Description of problem: dovecot is accessed with squirrelmail with the imap protocol, on an up-to-date fedora core 4. When performing (delete) "move to trash" operation with squirrelmail, the following error message appears in the mailog, and the move operation is aborted : Nov 22 14:56:10 tux imap(bellet): Corrupted binary tree file /misc/raid/bellet/mail/.imap/Trash/.imap.index.tree: UID to be inserted isn't higher than existing (273 <= 274) Refreshing the view of the inbox allows to continue with the imap session. This error is not 100% reproductible, but occurs more frequently, when : . large amount of messages are deleted in the webmail . new messages are delivered to the inbox in parallel. The particularity of the homedir is that it is mounted over NFS, via the automounter, with the following options : disk.creatis.insa-lyon.fr:/mnt/raid /misc/raid nfs rw,mand,v3,rsize=32768,wsize=32768,soft,intr,tcp,lock,addr=disk.creatis.insa-lyon.fr 0 0 A simple way to reproduce this problem is to setup an NFS mounted home directory, deliver mail to this user on a periodic interval, and delete these messages in parallel with squirrelmail. dovecot.conf contains these options : protocols = imap imaps pop3 pop3s imap_listen = [::] pop3_listen = [::] imaps_listen = [::] pop3s_listen = [::] ssl_cert_file = /etc/pki/dovecot/dovecot.pem ssl_key_file = /etc/pki/dovecot/private/dovecot.pem login_dir = /var/run/dovecot-login login = imap login = pop3 first_valid_uid = 100 mbox_locks = fcntl auth = default auth_mechanisms = plain auth_userdb = passwd auth_passdb = pam auth_user = root
0.99.x Dovecot doesn't support having index files in NFS mounted directories, don't do it. 1.0-alpha versions support it with setting mmap_disable=yes, but it still has some problems.
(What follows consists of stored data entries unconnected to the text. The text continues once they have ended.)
## GaBiSe₂ (space group C2/c, #15)
BEEF-vdW results
density of states within about 0.4 eV of the Fermi level: 0.160 states/eV per atom

## Mo₃WTi₂C₆ (space group P3̄m1, #164)
r2SCAN+SOC results
density of states within about 0.4 eV of the Fermi level: 0.443 states/eV per atom

## W₃Se₄ (space group P6₃/m, #176)
r2SCAN meta-GGA results
remark: doubtful: the average over energy may be far from the value at the Fermi level itself, and can even change the other way
density of states within about 0.4 eV of the Fermi level: 0.511 states/eV per atom

## IrGa₂O₆ (space group Pnnm, #58)
GGA-PBEsol results
density of states within about 0.4 eV of the Fermi level: 0.493 states/eV per atom

## AgAuCu₃In (space group P3̄m1, #164), P3̄m1-ordered, unlike-pair fraction 0%
HSE06 hybrid DFT results
density of states within about 0.4 eV of the Fermi level: 0.243 states/eV per atom

## FeNi₉Zn₂ (space group P4/mmm, #123), at a pressure of 2.5 GPa
GGA-PBEsol results
density of states within about 0.4 eV of the Fermi level: 1.051 states/eV per atom
spin polarisation near the Fermi level: -32.42 %
largest spin moment on one atom: 2.611 μB

## Pd₃NiAu₂ (space group P4/mmm, #123), spin polarisation off
GGA-PBEsol results
density of states within about 0.4 eV of the Fermi level: 1.290 states/eV per atom
energy relative to the ferromagnetic start: 106.3 meV per Ni atom

## TaNb₆WC₄ (space group P3m1, #156)
DFT-LDA results
density of states within about 0.4 eV of the Fermi level: 0.460 states/eV per atom

## Ga₃Al₄N₃As₄ (space group Imm2, #44), [010]–[001] shear strain: +2.25%
r2SCAN meta-GGA results
density of states within about 0.4 eV of the Fermi level: 0.100 states/eV per atom
energy relative to the unstrained cell: 1.943 meV/atom
shear stress: 1.636 GPa

## HgSnBi₂ (space group P4₂/mmc, #131)
r2SCAN meta-GGA results
density of states within about 0.4 eV of the Fermi level: 0.523 states/eV per atom

## WNi₂Si₃ (space group Pmc2₁, #26)
GGA-PBEsol results
density of states within about 0.4 eV of the Fermi level: 0.246 states/eV per atom

## ZrMoSn₂S₈ (space group C2/m, #12)
DFT-LDA results
density of states within about 0.4 eV of the Fermi level: 0.465 states/eV per atom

First-principles data

tetragonal Co5Au2Al6 (I4/mmm, #139) by DFT (r2SCAN) => mass per unit volume 8.64 g/cm3, energy relative to competing phases 22 meV atom⁻¹, cohesive energy 4.47 eV per atom, total DOS at the Fermi energy 0.27 per eV per atom
orthorhombic Ba6SrAgSn8O24 (Amm2, #38) by r²SCANh => cell volume per atom 13.9 Å³/atom
orthorhombic W5ReSi12 (Cmmm, #65) by DFT (r2SCAN) => formation enthalpy -0.30 eV per atom
TaPd3 (Pmmn) by DFT (r2SCAN) => bulk elastic modulus 226 GPa
tetragonal Ti2Ru2Au2Al (I4/mmm, #139) by DFT (r2SCAN) => bulk elastic modulus 200 GPa
YHfPt6 (R-3m), (01-12) surface by DFT (r2SCAN) => vacuum work function 4.77 eV
orthorhombic LiBaYS3 (Cmcm, #63) by DFT (r2SCAN) => shear modulus μ 29 GPa, Young's modulus E 74 GPa
monoclinic Pa2GeO6 (100) surface (Cc, #9) by r²SCAN+rVV10 => surface energy per unit area 0.29 J/m²
cubic Ni20Zn2GaB6 (Fm-3m, #225) by DFT (r2SCAN) => net magnetization 0.00 μB per atom
rhombohedral Rb2SrTaO3F3 (R3m, #160) by DFT (r2SCAN) => cell volume per atom 17.3 Å³/atom
Sr3Cd3Si4O14 (P1) by DFT (r2SCAN) => shear modulus μ 26 GPa, Young's modulus E 70 GPa
monoclinic Ag8Ru8O27 (001) surface (Pm, #6) by DFT (r2SCAN) (remark: perhaps lowered by a distortion) => surface energy per unit area 0.79 J/m²
ZnTi5Nb6O26 (P2/m) by DFT (r2SCAN) => net magnetization 0.00 μB per atom
delafossite AgAlO2 (R-3m, #166), nitrogen substitutional on oxygen (N_O) by the study of a defect (r²SCAN, against HSE06's band edges) => E_form (mid-gap Fermi level, growth conditions favoring the defect) 5.00 eV
monoclinic Cu6Au3Si (C2/m, #12) by DFT (r2SCAN) => net magnetization 0.00 μB per atom
tetragonal Sr7PdSn8O24 (P4mm, #99) by r²SCANh => cell volume per atom 13.3 Å³/atom
tetragonal CaCdBe2F8 (I-4, #82) by DFT (r2SCAN) => theoretical VBM–CBM gap 6.48 eV
tetragonal Cd2PI (I-42d, #122) by the study of doping limits (r²SCAN, against HSE06's band edges) => p-type Fermi level limit above Ev 0.73 eV, upper limit of the Fermi level under n-type doping, measured down from the CBM 0.02 eV, min(n-type doping limit below CBM, p-type doping limit above VBM) 0.02 eV
Zn9SnS10 (C2) by DFT (r2SCAN) => mass per unit volume 4.21 g/cm3, energy relative to competing phases 33 meV atom⁻¹, cohesive energy 3.20 eV per atom
tetragonal Mg4FeO5 (I4/m, #87) by r²SCAN+U => mass per unit volume 4.07 g/cm3, energy relative to competing phases 8 meV atom⁻¹
Ca5Y4Ge10 (Pm), (001) surface, another cut by DFT (r2SCAN) => surface energy per unit area 0.53 J/m²
trigonal Li24BeZn7P4 (20-21) surface (P3m1, #156) by DFT (r2SCAN) => surface energy per unit area 0.72 J/m²
monoclinic ordered MoTe1.5Se0.5 (P21/m, #11) by r²SCAN+rVV10 => bulk elastic modulus 41 GPa
hexagonal ScSe (P63/mmc, #194) by DFT (r2SCAN) => shear modulus μ 53 GPa, Young's modulus E 131 GPa
orthorhombic Ti2O3F2 (Cmmm, #65) by r²SCAN+U+rVV10 => net magnetization 0.00 μB per atom
tetragonal SrBePF (P4/nmm, #129) by hybrid DFT (HSE06) => net magnetization 0.00 μB per atom
Ag2MoO4 (Pnnm) by r²SCAN+rVV10 => cell volume per atom 13.0 Å³/atom [measured: Ag2MoO4 (Fd-3m): volume 14.45 Å³/atom (298 K, diffraction)]
triclinic PbMn13SeS13 (P1, #1) by hybrid DFT (HSE06) => theoretical VBM–CBM gap 2.66 eV
CuZn2InSe4 (I-42m) by DFT (r2SCAN) => mass per unit volume 5.49 g/cm3, energy relative to competing phases 5 meV atom⁻¹, cohesive energy 3.12 eV per atom
orthorhombic Rb2HfO3 (Cmcm, #63) by hybrid DFT (HSE06) => theoretical min. direct gap 5.08 eV, theoretical Eg^SOC 5.04 eV
tetragonal UNi2P2 (I4/mmm, #139) by DFT (r2SCAN) => mass per unit volume 9.66 g/cm3, energy relative to competing phases 60 meV atom⁻¹, cohesive energy 5.20 eV per atom, total DOS at the Fermi energy 0.48 per eV per atom
tetragonal Ca2Mg2RuO2 (I4/mmm, #139) by r²SCAN+rVV10 => bulk elastic modulus 103 GPa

DFT results

Formula & Space group & Case & Theory & Remark & Result \\
\hline
β-Si3N4 & P63/m & Ge on Si's site next to a vacancy of N, on the N site with 3 Si neighbours at a mean 1.73 Å, net spin 0 μB at charge +1 and 1 μB at charge 0, in a metastable form at charge +1 & HISS + one-dimensional multiphonon theory with HSE06 coupling & from an extrapolated curve; other routes probably dominate; depends on where the coupling is taken; such values missed their lab check badly, and real capture can be far faster & electron trapping cross-section at 300 K, direct multiphonon mechanism, trap charge +1 before capture 4.7e-20 cm² \\
monoclinic HfO2 & P21/c & interstitial Cu, net spin 0 μB at charge +3 and 1 μB at charge +2 & DD-r2SCAN + one-dimensional multiphonon theory with HSE06 coupling & the host also self-traps holes; the repulsion is overstated; such values missed their lab check badly, and real capture can be far faster & σp (direct multiphonon, 300 K, q = +2) 9.8e-20 cm² \\
wurtzite GaN & - & Sc_Ga–H_i pair, total magnetic moment 1 μB for q = 0 and 0 μB for q = -1 & HSE06 + one-dimensional multiphonon theory & one charge is never the lowest (negative U); the pair isn't bound at some charges; such values missed their lab check badly, and real capture can be far faster & electron trapping cross-section at 300 K, direct multiphonon mechanism, trap charge 0 before capture 6.7e-15 cm²; electron trapping cross-section at 150 K, direct multiphonon mechanism, trap charge 0 before capture 6.4e-15 cm²; electron trapping cross-section at 450 K, direct multiphonon mechanism, trap charge 0 before capture 7.4e-15 cm²; nonradiative electron capture coefficient at 300 K, direct multiphonon emission, for a center initially in charge state 0 1.8e-07 cm³/s; activation energy of the electron capture cross-section near 300 K, charge state 0 0.01 eV \\
InGaZnO4 & P2/m & point defect Va_O, ordered-cation cell, O site, neighbours 3 In + 1 Zn, d_avg = 2.12 Å, M = 0 μB (q = +2), M = 1 μB (q = +1), metastable at q = +2 & HSE06 + one-dimensional multiphonon theory & one charge is never the lowest (negative U); from an extrapolated curve; near or past the s-wave limit, so it only shows fast capture; such values missed their lab check badly, and real capture can be far faster & electron trapping cross-section at 300 K, direct multiphonon mechanism, trap charge +2 before capture 6.5e-13 cm²; electron trapping cross-section at 150 K, direct multiphonon mechanism, trap charge +2 before capture 3.9e-13 cm²; electron trapping cross-section at 450 K, direct multiphonon mechanism, trap charge +2 before capture 7.2e-13 cm²; nonradiative electron capture coefficient at 300 K, direct multiphonon emission, for a center initially in charge state +2 1.5e-05 cm³/s; activation energy of the electron capture cross-section near 300 K, charge state +2 0.01 eV \\
α-quartz SiO2 & - & point defect S_O, total magnetic moment 1 μB for q = +1 and 0 μB for q = 0 & DD-r2SCAN + one-dimensional multiphonon theory with HSE06 coupling & such values missed their lab check badly, and real capture can be far faster & σp (direct multiphonon, 300 K, q = 0) 7.2e-23 cm² \\
diamond cubic Si & Fd-3m & Sb_Si–Cl_i pair, spin-polarized, total moment 1 μB at charge state +1 and 0 μB at charge state 0, not the lowest-energy structure but a metastable one at charge state 0 & r2SCAN + one-dimensional multiphonon theory with HSE06 coupling & one charge is never the lowest (negative U); the pair isn't bound at some charges; one vibration describes it poorly; from an extrapolated curve; other routes probably dominate; near or past the s-wave limit, so it only shows fast capture; such values missed their lab check badly, and real capture can be far faster & electron trapping cross-section at 300 K, direct multiphonon mechanism, trap charge +1 before capture 2.5e-13 cm² \\
4H-SiC & P63mc & H_i–H_i pair, total magnetic moment 1 μB for q = -1 and 0 μB for q = -2 & HISS + one-dimensional multiphonon theory with HSE06 coupling & one charge is never the lowest (negative U); the pair isn't bound at some charges; such values missed their lab check badly, and real capture can be far faster & electron trapping cross-section at 300 K, direct multiphonon mechanism, trap charge -1 before capture 9.1e-19 cm² \\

DFT results

Within B3LYP-D4/C-PCM, H₃PO₄-induced splitting of WO₂(OH)-OWO₂OH (WO₃ model cluster) at its W–O bond under aqueous conditions (3 additional explicit water molecules, 1 M etchant, pathway in which the metal first binds the incoming group) (remark: this method missed its lab check; rough, as its top isn't a saddle; the metal has fewer neighbors than in many solids, so may react far more easily than its film; the metal may hold too few waters; ωB97M-V's barriers on metals are below measured ones; forms with a further bridge, which can be much lower, were left out) is found to have a Gibbs free energy at 25 °C of the upper point relative to the lower point (points taken from the ωB97M-V barrier) of 16.0 kJ/mol.
the oxidative attack of H₂O₂ on the Si–Si bond of Si(SiH₃)₂(OH)–SiH₃ (a cluster representing silicon) in water (explicit solvation by 3 extra waters, 1 molar etchant, oxidation in more than one elementary step) was studied in B3LYP-D4/C-PCM (remark: this method missed its lab check), where its Gibbs free energy at 25 °C of the upper point relative to the lower point (points taken from the ωB97M-V barrier) equals 101.2 kJ/mol.
the splitting of the B(OH)F-OSi(OH)₃ cluster (borosilicate glass model) at its B-O linkage by HF with H₃O⁺ participation in aqueous medium (associative mechanism, 3 additional explicit waters, preformed etchant complex at 1 mol/L) was studied in B3LYP-D4/C-PCM (remark: this method missed its lab check; rough, as its top isn't a saddle), where its Gibbs free energy at 25 °C of the upper point relative to the lower point (points taken from the ωB97M-V barrier) equals 45.6 kJ/mol.
Within B3LYP-D4/C-PCM, the aqueous cleavage of the Si-O bond of Si(OH)3-OGa(OH)2(H2O) (a cluster model of a silicate of Ga) by H3PO4 (3 further explicit waters, etchant at 1 mol/L, associative path) (remark: this method missed its lab check; the metal has fewer neighbors than in many solids, so may react far more easily than its film; the metal may hold too few waters; forms with a further bridge, which can be much lower, were left out) is found to have a Gibbs free energy at 25 °C of the upper point relative to the lower point (points taken from the ωB97M-V barrier) of 69.5 kJ/mol.
the splitting of the silicon–nitrogen bond of Si(NH₂)₂-NH in the Si(NH₂)₂NH(SiH₂NH)₂ ring, a molecular model of silicon nitride, on reaction with H₃PO₄ in water (3 additional explicit water molecules, 1 M etchant, associative mechanism) was studied in B3LYP-D4/C-PCM (remark: this method missed its lab check; ωB97M-V's Si-N barriers are far below those from measured etch rates), where its Gibbs free energy at 25 °C of the upper point relative to the lower point (points taken from the ωB97M-V barrier) equals 27.5 kJ/mol.
the aqueous cleavage of the Ti-N bond of Ti(NH2)3-NHTi(NH2)3 (a cluster model of a nitrogen-rich nitride of Ti) by acid hydrolysis with H3O⁺ (3 more waters included explicitly, 1 mol dm⁻³ etchant, proceeds by hydrolysis) was studied in B3LYP-D4/C-PCM (remark: this method missed its lab check; the metal has fewer neighbors than in many solids, so may react far more easily than its film; the metal may hold too few waters; ωB97M-V's barriers on metals are below measured ones; forms with a further bridge, which can be much lower, were left out), where its Gibbs free energy at 25 °C of the upper point relative to the lower point (points taken from the ωB97M-V barrier) equals 32.1 kJ/mol.
Within B3LYP-D4/C-PCM, the aqueous cleavage of the Si-H bond of Si-H on the dimer of a nine-atom cage cut from Si(100) and capped with H (a cluster model of silicon) by water (associative route in pure H₂O, 3 explicit waters in addition to the reactants) (remark: this method missed its lab check) is found to have a Gibbs free energy at 25 °C of the upper point relative to the lower point (points taken from the ωB97M-V barrier) of 150.4 kJ/mol.
Within B3LYP-D4/C-PCM, Si–O bond cleavage in Si(OH)₂F-OSi(OH)₃ (SiO₂ cluster model) by OH⁻ and N(CH₃)₄⁺ in aqueous solution (associative mechanism, 3 additional explicit waters, preformed etchant complex at 1 mol/L) (remark: this method missed its lab check) is found to have a Gibbs free energy at 25 °C of the upper point relative to the lower point (points taken from the ωB97M-V barrier) of 56.0 kJ/mol.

Within optB88-vdW, Hf2TiO6 [P-3m1] is found to have a calculated smallest valence-to-conduction band gap at the same k-point of 1.974 eV.
Within PBEsol+U, Cu2InAlO4 [P2/m] is found to have a calculated smallest valence-to-conduction band gap at the same k-point of 1.171 eV.
Within HSE06, NiPSe3 [R3] ((0001)-plane biaxial strain: +1.5%) is found to have a calculated smallest valence-to-conduction band gap at the same k-point of 2.502 eV and a max. atomic spin moment m_s of 1.460 μB. Experimentally, unstrained NiPSe3 (C2/m) has an optical gap of 1.2 eV.
Within LDA, Ta3SeI7 [P63mc] (at 8 GPa) is found to have a calculated smallest valence-to-conduction band gap at the same k-point of 0.579 eV.
Within r2SCAN0, Al2InGaO6 [P-6m2] (lattice parameters set to Sc2InGaO6 values) is found to have a calculated smallest valence-to-conduction band gap at the same k-point of 4.223 eV.
KNa2AgO2 [I4mm] was studied in GW (G0W0 from PBE), where its calculated smallest valence-to-conduction band gap at the same k-point equals 4.043 eV.
YF3 [Pm-3m] (starting from the Pm-3m structure) was studied in HSE06, where its calculated smallest valence-to-conduction band gap at the same k-point equals 9.704 eV.
ScIn2GaN4 [P3m1] ((0001)-plane biaxial strain: +2.4%) was studied in PBE, where its calculated smallest valence-to-conduction band gap at the same k-point equals 0.788 eV.
Zr3Si5C8 [P-4] ((100)-plane biaxial strain: +1%) was studied in HSE06@PBE, where its calculated smallest valence-to-conduction band gap at the same k-point equals 1.141 eV.
Within PBE, wurtzite ZnTe is found to have a calculated smallest valence-to-conduction band gap at the same k-point of 1.353 eV. In the lab, ZnTe (P63mc) shows a band gap of 2.3 eV (nanostructure, micro-photoluminescence of single nanowires at room temperature).
Within HSE06@PBE, Li4Cd2SiGeO8 [Pm] is found to have a calculated smallest valence-to-conduction band gap at the same k-point of 4.626 eV.
Mg3ZnS4 [Cmmm] was studied in LDA+U, where its calculated smallest valence-to-conduction band gap at the same k-point equals 1.318 eV.
Within r2SCAN, Mg3SSe2 [P3m1] (-0.5% strain applied along the [11-20] axis) is found to have a calculated smallest valence-to-conduction band gap at the same k-point of 3.246 eV.
A 2D slab of AlI3 was studied in PBE, where its calculated smallest valence-to-conduction band gap at the same k-point equals 2.450 eV.
InGaAlAs3 [Imm2] (-1% strain applied along the [010] axis) was studied in PBE+D3(BJ), where its calculated smallest valence-to-conduction band gap at the same k-point equals 0.242 eV.
KAgTe [P4/nmm] (+0.5% strain applied along the [100] axis) was studied in RPBE, where its calculated smallest valence-to-conduction band gap at the same k-point equals 0.989 eV.
In3GaTe4 [I422] ((001)-plane biaxial strain: +2%) was studied in r2SCAN, where its calculated smallest valence-to-conduction band gap at the same k-point equals 0.456 eV.
Within B3LYP, SnGeS2Se2 [Pm] is found to have a calculated smallest valence-to-conduction band gap at the same k-point of 1.467 eV.
SnS2 [I-42d] ((001)-plane biaxial strain: +2.4%) was studied in HSE06@PBE, where its calculated smallest valence-to-conduction band gap at the same k-point equals 2.877 eV. When unstrained SnS2 (CdI2 type, P-3m1) is measured, the smallest direct gap is 2.88 eV (single crystal, forbidden direct transitions, optical absorption).
Within r2SCAN, HgZn3S3Te [Cm] (+1.5% strain applied along the [001] axis) is found to have a calculated smallest valence-to-conduction band gap at the same k-point of 0.378 eV.
SnGe3Si2N8 [Pm] (+0.8% strain applied along the [010] axis) was studied in HSE06@PBE, where its calculated smallest valence-to-conduction band gap at the same k-point equals 3.612 eV.
Within PBEsol, Ga4As3P [Cm] (-2% biaxial strain in the (001) plane) is found to have a calculated smallest valence-to-conduction band gap at the same k-point of 0.682 eV. As measured, Ga4As3P (alloy, F-43m) has a band gap of 1.72 eV (film, photoluminescence).
Within HSE06, W2MoSi6 [C222] is found to have a calculated smallest valence-to-conduction band gap at the same k-point of 1.003 eV.
Within HSE06, Sb6Se2Te7 [C2/m] is found to have a calculated smallest valence-to-conduction band gap at the same k-point of 0.441 eV.
In2PAs [P3m1] was studied in GW (G0W0 from PBE), where its calculated smallest valence-to-conduction band gap at the same k-point equals 0.607 eV.
AlB2N3 [Cmc21] (sheared by +1.2% between the [010] and [001] axes) was studied in HSE06+D3(BJ), where its calculated smallest valence-to-conduction band gap at the same k-point equals 5.775 eV.
rock-salt AgCl [Fm-3m] (+1% (001) biaxial strain, out-of-plane dimension fixed) was studied in PBEsol, where its calculated smallest valence-to-conduction band gap at the same k-point equals 3.169 eV. As measured, unstrained AgCl (Fm-3m) has a smallest direct gap of 5.15 eV (single crystal, direct transition at zone centre).
Within WC, a 2D slab of BiSbTe3 (ε_biax = +1.5% in plane) is found to have a calculated smallest valence-to-conduction band gap at the same k-point of 0.976 eV.
SrCaPt3O8 [R3m] was studied in PBEsol, where its calculated smallest valence-to-conduction band gap at the same k-point equals 0.827 eV.
Within HSE06, Al4AsSb3 [P-43m] is found to have a calculated smallest valence-to-conduction band gap at the same k-point of 1.575 eV.
trigonal Ge2Sb2Te5 was studied in r2SCAN, where its calculated smallest valence-to-conduction band gap at the same k-point equals 0.197 eV. In experiments on it, the optical gap is 0.5 eV (hexagonal).
Within PBE0, Sc2InAlO6 [P-6m2] (lattice parameters set to Sc2GaAlO6 values) is found to have a calculated smallest valence-to-conduction band gap at the same k-point of 5.596 eV.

Append eg. :INDEX=/var/indexes/%u to default_mail_env to move indexes elsewhere.
Thanks for the hint ! I didn't read the documentation carefully and missed this point. I appended ":INDEX=MEMORY" instead, because the machine has many accounts, and I'm a lazy sysadmin :-) I think I can live with the cpu overhead. Now it works.